In a research article from earlier this month, “Are Logistical Bottlenecks Easing Yet?” the Richmond Fed looked at an array of supply chain metrics. They concluded that while the I.S.M.’s Supplier Deliveries Index was getting worse, “other data are providing more encouraging signals”, including the Richmond Fed’s vendor lead time index, which had improved slightly in September. However, in a perhaps unusual admittance of some of the ways that data can miss the forest for the trees, their report conceded that “the knowledge that ‘things are getting worse, but not by as much as last month’ is of little comfort to businesses challenged by shortages of raw materials and intermediate goods.” They even broke from the “transitory” party line, admitting that supply chain problems raise “the possibility that today’s temporary supply bottlenecks might create permanent changes in ways of doing business – changes that might also make the inflationary pressures we’re experiencing today more persistent”.
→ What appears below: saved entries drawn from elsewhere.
Relaxed structures: P63/mmc AuSn(10-10) on Pnma SrSnO3(010)

4 cells of AuSn(10-10) on 3 of SrSnO3(010), with [0001] along [001]; the film is strained by +2.4% and −1.0% in the plane and −0.7% along its normal. The learned potential PET-MAD placed the film on the substrate, for up to three pairs of terminations. DFT then relaxed up to 6 Å on each side of the interface, with the rest of the substrate held and the rest of the film rigid, and the same atoms of each slab alone.

The interface (32 Au, 90 O, 62 Sn and 30 Sr atoms), relaxed in r2SCAN+rVV10:
214
Lattice="5.7181 0 0 0 17.1567 0 0 0 48" pbc="T T F"
O 0.296 0.087 7.185
O 2.564 2.946 7.186
O 0.296 5.806 7.185
O 2.564 8.664 7.186
O 0.296 11.525 7.185
O 2.564 14.383 7.186
Sr 0.093 2.667 7.361
Sr 2.773 5.524 7.361
Sr 0.093 8.386 7.361
Sr 2.773 11.243 7.361
Sr 0.093 14.105 7.361
Sr 2.773 16.962 7.361
O 4.036 1.17 8.985
O 4.541 4.031 8.982
O 4.036 6.889 8.985
O 4.541 9.75 8.982
O 4.036 12.608 8.985
O 4.541 15.469 8.982
Sn 2.87 2.846 9.199
Sn 5.71 5.705 9.198
Sn 2.87 8.565 9.199
Sn 5.71 11.425 9.198
Sn 2.87 14.284 9.199
Sn 5.71 17.143 9.198
O 1.186 1.665 9.478
O 1.673 4.523 9.476
O 1.186 7.384 9.478
O 1.673 10.242 9.476
O 1.186 13.102 9.478
O 1.673 15.961 9.476
O 3.232 2.777 11.228
O 5.347 5.635 11.228
O 3.232 8.496 11.228
O 5.347 11.354 11.228
O 3.232 14.215 11.228
O 5.347 17.073 11.228
Sr 2.837 0.162 11.256
Sr 0.024 3.024 11.255
Sr 2.837 5.88 11.256
Sr 0.024 8.742 11.255
Sr 2.837 11.599 11.256
Sr 0.024 14.461 11.255
O 1.242 1.615 12.967
O 1.617 4.475 12.967
O 1.242 7.334 12.967
O 1.617 10.194 12.967
O 1.242 13.053 12.967
O 1.617 15.913 12.967
Sn 0 0 13.249
Sn 2.859 2.86 13.249
Sn 0 5.719 13.249
Sn 2.859 8.578 13.249
Sn 0 11.438 13.249
Sn 2.859 14.297 13.249
O 4.101 1.244 13.532
O 4.476 4.103 13.532
O 4.101 6.963 13.532
O 4.476 9.822 13.532
O 4.101 12.682 13.532
O 4.476 15.541 13.532
O 0.38 0.071 15.27
Sr 5.689 2.712 15.27
O 2.479 2.93 15.27
Sr 2.888 5.571 15.27
O 0.38 5.79 15.27
Sr 5.689 8.431 15.27
O 2.479 8.649 15.27
Sr 2.888 11.29 15.27
O 0.38 11.508 15.27
Sr 5.689 14.149 15.27
O 2.479 14.368 15.27
Sr 2.888 17.009 15.27
O 4.101 1.244 17.008
O 4.476 4.103 17.008
O 4.101 6.963 17.008
O 4.476 9.822 17.008
O 4.101 12.682 17.008
O 4.476 15.541 17.008
Sn 0 0 17.29
Sn 2.859 2.86 17.29
Sn 0 5.719 17.29
Sn 2.859 8.578 17.29
Sn 0 11.438 17.29
Sn 2.859 14.297 17.29
O 1.242 1.615 17.572
O 1.617 4.475 17.572
O 1.242 7.334 17.572
O 1.617 10.194 17.572
O 1.242 13.053 17.572
O 1.617 15.913 17.572
Sr 2.83 0.148 19.31
O 3.24 2.789 19.31
Sr 0.029 3.007 19.31
O 5.338 5.648 19.31
Sr 2.83 5.867 19.31
O 3.24 8.508 19.31
Sr 0.029 8.726 19.31
O 5.338 11.367 19.31
Sr 2.83 11.586 19.31
O 3.24 14.227 19.31
Sr 0.029 14.445 19.31
O 5.338 17.086 19.31
O 1.262 1.603 20.983
O 1.238 7.321 21.044
O 1.598 10.181 20.983
O 1.621 15.899 21.044
O 1.59 4.454 21.075
O 1.269 13.032 21.075
Sn 0.006 0.01 21.297
Sn 2.842 2.842 21.344
Sn 5.703 5.72 21.343
Sn 2.853 8.588 21.297
Sn 0.017 11.421 21.344
Sn 2.874 14.299 21.343
O 4.112 1.258 21.584
O 4.435 4.117 21.615
O 4.088 6.969 21.613
O 4.465 9.836 21.584
O 4.142 12.696 21.615
O 4.489 15.547 21.613
O 0.465 0.191 23.256
Sr 5.673 2.795 23.344
Sr 2.854 5.49 23.325
Sr 5.691 8.425 23.27
O 2.395 8.769 23.257
Sr 2.904 11.372 23.344
Sr 0.005 14.068 23.325
Sr 2.887 17.004 23.269
O 2.427 2.878 23.418
O 0.39 5.754 23.384
O 0.432 11.456 23.418
O 2.469 14.334 23.384
O 4.103 7.032 24.816
O 4.475 15.611 24.816
O 4.143 1.262 24.904
O 4.435 9.841 24.904
O 4.366 4.182 24.951
O 4.211 12.761 24.951
Sn 2.917 8.563 25.16
Sn 5.661 17.142 25.16
Sn 5.586 5.751 25.413
Sn 2.992 14.33 25.412
Sn 2.939 2.805 25.471
Sn 5.639 11.384 25.471
O 1.188 7.481 25.569
O 1.67 16.058 25.57
O 1.538 4.446 25.744
O 1.321 13.025 25.744
O 1.179 1.447 25.879
O 1.68 10.024 25.877
Sn 1.948 0.079 27.412
Sn 0.91 8.658 27.411
Sn 1.533 4.52 27.838
Sn 1.33 13.098 27.838
Au 5.209 6.333 28.085
Au 3.371 14.912 28.084
Au 3.216 2.372 28.225
Au 5.364 10.951 28.226
Au 2.619 6.894 28.728
Au 0.242 15.469 28.732
Au 0.195 2.338 28.859
Au 2.666 10.916 28.859
Sn 4.365 0.233 29.809
Sn 4.215 8.812 29.809
Sn 4.219 4.473 29.875
Sn 4.362 13.052 29.876
Sn 1.627 2.281 31.124
Sn 1.257 6.582 31.08
Sn 1.235 10.859 31.123
Sn 1.605 15.16 31.082
Au 0.068 0.139 32.309
Au 2.941 0.126 32.297
Au 5.709 4.353 32.294
Au 2.833 4.532 32.321
Au 2.795 8.717 32.308
Au 5.64 8.704 32.298
Au 2.872 12.931 32.294
Au 0.03 13.109 32.322
Sn 4.291 2.287 33.553
Sn 4.291 6.576 33.553
Sn 4.291 10.865 33.553
Sn 4.291 15.154 33.553
Sn 1.432 0.14 34.788
Sn 1.432 4.429 34.788
Sn 1.432 8.718 34.788
Sn 1.432 13.008 34.788
Au 0.005 2.286 36.033
Au 2.865 2.286 36.034
Au 0.005 6.575 36.033
Au 2.865 6.575 36.034
Au 0.005 10.864 36.033
Au 2.865 10.864 36.034
Au 0.005 15.154 36.033
Au 2.865 15.153 36.034
Sn 4.292 0.142 37.193
Sn 4.292 4.432 37.193
Sn 4.292 8.721 37.193
Sn 4.292 13.01 37.193
Sn 1.437 2.304 38.549
Sn 1.437 6.593 38.549
Sn 1.437 10.883 38.549
Sn 1.437 15.172 38.549
Au 0.015 0.163 39.653
Au 2.852 0.159 39.657
Au 2.852 4.449 39.657
Au 0.015 4.452 39.653
Au 0.015 8.741 39.653
Au 2.852 8.738 39.657
Au 0.015 13.03 39.653
Au 2.852 13.027 39.657
Sn 4.294 2.307 40.802
Sn 4.294 6.596 40.802
Sn 4.294 10.885 40.802
Sn 4.294 15.174 40.802

The strained slab of P63/mmc AuSn(10-10) alone (32 Au and 32 Sn atoms), relaxed in r2SCAN+rVV10:
64
Lattice="5.7181 0 0 0 17.1567 0 0 0 26.88" pbc="T T F"
Sn 1.435 0.183 6.784
Sn 1.435 4.473 6.783
Sn 1.435 8.761 6.783
Sn 1.435 13.051 6.784
Au 2.872 2.325 7.963
Au 5.713 2.325 7.96
Au 2.872 6.614 7.963
Au 5.714 6.614 7.961
Au 2.872 10.903 7.963
Au 5.713 10.902 7.962
Au 2.872 15.193 7.963
Au 5.713 15.192 7.962
Sn 4.293 0.176 9.055
Sn 4.294 4.465 9.055
Sn 4.293 8.754 9.055
Sn 4.293 13.043 9.055
Sn 1.432 2.255 10.387
Sn 1.432 6.544 10.387
Sn 1.432 10.833 10.387
Sn 1.432 15.122 10.387
Au 2.874 0.107 11.584
Au 5.709 0.107 11.585
Au 2.875 4.396 11.584
Au 5.709 4.397 11.585
Au 2.874 8.686 11.584
Au 5.709 8.686 11.585
Au 2.874 12.975 11.585
Au 5.709 12.975 11.585
Sn 4.291 2.246 12.81
Sn 4.291 6.535 12.81
Sn 4.291 10.825 12.81
Sn 4.291 15.114 12.81
Sn 1.432 0.099 14.046
Sn 1.432 4.389 14.046
Sn 1.432 8.678 14.046
Sn 1.432 12.967 14.046
Au 0.005 2.246 15.291
Au 2.865 2.245 15.291
Au 0.005 6.535 15.291
Au 2.865 6.535 15.291
Au 0.005 10.824 15.291
Au 2.865 10.824 15.291
Au 0.005 15.113 15.291
Au 2.865 15.113 15.291
Sn 4.293 0.102 16.45
Sn 4.293 4.391 16.45
Sn 4.293 8.68 16.45
Sn 4.293 12.969 16.45
Sn 1.437 2.264 17.806
Sn 1.437 6.553 17.806
Sn 1.437 10.842 17.806
Sn 1.437 15.131 17.806
Au 0.015 0.122 18.911
Au 2.852 0.119 18.915
Au 0.015 4.411 18.911
Au 2.852 4.408 18.915
Au 0.015 8.7 18.911
Au 2.852 8.697 18.915
Au 0.015 12.99 18.911
Au 2.852 12.986 18.915
Sn 4.294 2.266 20.059
Sn 4.294 6.556 20.059
Sn 4.294 10.845 20.059
Sn 4.294 15.134 20.059

The interface (32 Au, 90 O, 62 Sn and 30 Sr atoms), relaxed in r2SCAN+rVV10:
214
Lattice="5.7181 0 0 0 17.1567 0 0 0 48" pbc="T T F"
O 1.209 1.628 7.038
O 1.209 7.347 7.038
O 1.209 13.066 7.038
O 1.644 4.476 7.053
O 1.644 10.195 7.053
O 1.644 15.914 7.053
Sn 2.815 2.835 7.297
Sn 0.05 5.699 7.304
Sn 2.815 8.554 7.297
Sn 0.05 11.418 7.304
Sn 2.815 14.273 7.297
Sn 0.05 17.137 7.304
O 4.165 1.298 7.496
O 4.42 4.159 7.496
O 4.165 7.017 7.496
O 4.42 9.878 7.496
O 4.165 12.736 7.496
O 4.42 15.597 7.496
Sr 5.684 2.725 9.224
Sr 2.896 5.584 9.221
Sr 5.684 8.444 9.224
Sr 2.896 11.303 9.221
Sr 5.684 14.163 9.224
Sr 2.896 17.022 9.221
O 0.364 0.062 9.297
O 2.497 2.914 9.293
O 0.364 5.781 9.297
O 2.497 8.633 9.293
O 0.364 11.5 9.297
O 2.497 14.352 9.293
O 4.093 1.234 11.015
O 4.482 4.096 11.012
O 4.093 6.953 11.015
O 4.482 9.814 11.012
O 4.093 12.672 11.015
O 4.482 15.533 11.012
Sn 5.717 -0.001 11.308
Sn 2.861 2.86 11.308
Sn 5.717 5.718 11.308
Sn 2.861 8.579 11.308
Sn 5.717 11.437 11.308
Sn 2.861 14.298 11.308
O 1.242 1.615 11.583
O 1.617 4.475 11.583
O 1.242 7.334 11.583
O 1.617 10.194 11.583
O 1.242 13.053 11.583
O 1.617 15.913 11.583
Sr 2.83 0.148 13.322
O 3.24 2.789 13.322
Sr 0.029 3.007 13.322
O 5.338 5.648 13.322
Sr 2.83 5.867 13.322
O 3.24 8.508 13.322
Sr 0.029 8.726 13.322
O 5.338 11.367 13.322
Sr 2.83 11.586 13.322
O 3.24 14.227 13.322
Sr 0.029 14.445 13.322
O 5.338 17.086 13.322
O 1.242 1.615 15.06
O 1.617 4.475 15.06
O 1.242 7.334 15.06
O 1.617 10.194 15.06
O 1.242 13.053 15.06
O 1.617 15.913 15.06
Sn 0 0 15.342
Sn 2.859 2.86 15.342
Sn 0 5.719 15.342
Sn 2.859 8.578 15.342
Sn 0 11.438 15.342
Sn 2.859 14.297 15.342
O 4.101 1.244 15.624
O 4.476 4.103 15.624
O 4.101 6.963 15.624
O 4.476 9.822 15.624
O 4.101 12.682 15.624
O 4.476 15.541 15.624
O 0.38 0.071 17.362
Sr 5.689 2.712 17.362
O 2.479 2.93 17.362
Sr 2.888 5.571 17.362
O 0.38 5.79 17.362
Sr 5.689 8.431 17.362
O 2.479 8.649 17.362
Sr 2.888 11.29 17.362
O 0.38 11.508 17.362
Sr 5.689 14.149 17.362
O 2.479 14.368 17.362
Sr 2.888 17.009 17.362
O 4.101 1.244 19.1
O 4.476 4.103 19.1
O 4.101 6.963 19.1
O 4.476 9.822 19.1
O 4.101 12.682 19.1
O 4.476 15.541 19.1
Sn 0 0 19.382
Sn 2.859 2.86 19.382
Sn 0 5.719 19.382
Sn 2.859 8.578 19.382
Sn 0 11.438 19.382
Sn 2.859 14.297 19.382
O 1.242 1.615 19.664
O 1.617 4.475 19.664
O 1.242 7.334 19.664
O 1.617 10.194 19.664
O 1.242 13.053 19.664
O 1.617 15.913 19.664
Sr 2.822 0.17 21.374
O 3.215 2.863 21.414
Sr 0.005 2.999 21.356
O 5.367 5.562 21.418
Sr 2.847 5.85 21.378
O 3.258 8.514 21.379
Sr 0.038 8.748 21.373
O 5.363 11.441 21.413
Sr 2.854 11.579 21.356
O 3.212 14.142 21.418
Sr 0.014 14.431 21.377
O 5.321 17.093 21.381
O 1.205 1.655 23.127
O 1.243 7.343 23.075
O 1.655 10.23 23.128
O 1.62 15.922 23.075
O 1.679 4.542 23.285
O 1.182 13.121 23.281
Sn 2.836 2.876 23.436
Sn 0.026 5.723 23.448
Sn 2.887 8.56 23.376
Sn 0.025 11.456 23.434
Sn 2.835 14.304 23.449
Sn 5.696 17.138 23.379
O 4.058 1.248 23.603
O 4.13 6.939 23.592
O 4.522 9.827 23.6
O 4.452 15.516 23.597
O 4.474 4.116 23.821
O 4.104 12.693 23.82
Sr 5.606 2.513 25.307
Sr 0.137 8.522 25.273
Sr 2.979 11.086 25.31
Sr 2.74 17.102 25.289
Sr 2.943 5.735 25.363
O 2.634 8.572 25.359
Sr 5.639 14.302 25.362
O 0.232 17.154 25.362
O 2.493 2.71 25.493
O 0.371 6 25.513
O 0.369 11.293 25.49
O 2.49 14.577 25.514
Sn 2.217 2.555 27.645
Sn 0.644 11.133 27.643
Sn 0.578 6.113 27.747
Sn 2.284 14.687 27.748
Au 5.485 3.638 28.282
Au 3.095 12.212 28.282
Au 2.911 0.099 28.645
Au 5.659 8.68 28.64
Au 2.982 4.916 28.712
Au 5.598 13.492 28.712
Au 0.082 0.8 28.848
Au 2.766 9.38 28.873
Sn 3.891 7.068 30.028
Sn 4.692 15.648 30.026
Sn 4.051 2.448 30.25
Sn 4.533 11.027 30.251
Sn 1.295 4.608 31.125
Sn 1.571 13.188 31.125
Sn 1.503 0.334 31.226
Sn 1.355 8.912 31.234
Au 5.63 6.771 32.375
Au 2.953 15.353 32.372
Au 5.699 2.429 32.508
Au 2.885 11.011 32.51
Au 2.774 6.728 32.584
Au 0.092 15.305 32.584
Au 2.784 2.572 32.652
Au 0.081 11.149 32.651
Sn 4.292 0.342 33.775
Sn 4.292 4.631 33.775
Sn 4.292 8.92 33.775
Sn 4.292 13.209 33.775
Sn 1.433 2.484 35.01
Sn 1.433 6.774 35.01
Sn 1.433 11.063 35.01
Sn 1.433 15.352 35.01
Au 0.006 0.341 36.255
Au 2.866 0.341 36.256
Au 0.006 4.63 36.255
Au 2.866 4.63 36.256
Au 0.006 8.92 36.255
Au 2.866 8.919 36.256
Au 0.006 13.209 36.255
Au 2.866 13.209 36.256
Sn 4.293 2.487 37.415
Sn 4.293 6.776 37.415
Sn 4.293 11.065 37.415
Sn 4.293 15.354 37.415
Sn 1.438 0.359 38.771
Sn 1.438 4.649 38.771
Sn 1.438 8.938 38.771
Sn 1.438 13.227 38.771
Au 0.016 2.507 39.875
Au 2.853 2.504 39.879
Au 0.016 6.796 39.875
Au 2.853 6.793 39.879
Au 0.016 11.085 39.875
Au 2.853 11.082 39.879
Au 0.016 15.374 39.875
Au 2.853 15.371 39.879
Sn 4.295 0.362 41.024
Sn 4.295 4.651 41.024
Sn 4.295 8.94 41.024
Sn 4.295 13.23 41.024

In a speech a week later, “U.S. Economic Outlook and Monetary Policy”, Vice-Chair Clarida explained that “the reopening has been characterized by significant sectoral shifts in both aggregate demand and supply, and these shifts are causing widespread bottlenecks and triggering substantial changes in the relative price and wage structure of the economy”.

In his recent speech, Governor Waller went another route, offering “a Cautionary Tale on ‘Idiosyncratic’ Price Changes and Inflation”. After summarizing his outlook and the current state of both inflation and the labor market, Waller lives up to the title of his speech, offering “a simple example [of a three-good economy]” to illustrate his point. Waller concludes his example by warning that “one needs to be careful when selectively ignoring data series”, saying that in censoring “the tails of the price change distribution”, “we may be led to ‘falsely’ dismiss certain price movements and risk being misled as to the true inflation rate”.

Finally, Fed Governor Quarles also moved away from the transitory line in his speech on inflation this week, admitting, “supply bottlenecks and labor shortages… have been more widespread and persistent than may expected” and “changes in labor force participation could make wage pressures more persistent”.

P.S. China’s energy crisis and related economic fallout continue. As Chinese manufacturers continue to face power rationing, magnesium, “a key ingredient in aluminium and steel”, stocks in Europe are expected to run out by the end of November if not restocked by Chinese exports, potentially affecting car production.

P.P.S. Following Powell’s Jackson Holes speech, we wrote about why his five reasons for expecting inflation to be transitory were likely wishful thinking. Now, with a bit more time to survey the data, CNBC agrees, writing that “Federal Reserve Chair Powell’s five measuring sticks on inflation aren’t holding up very well”.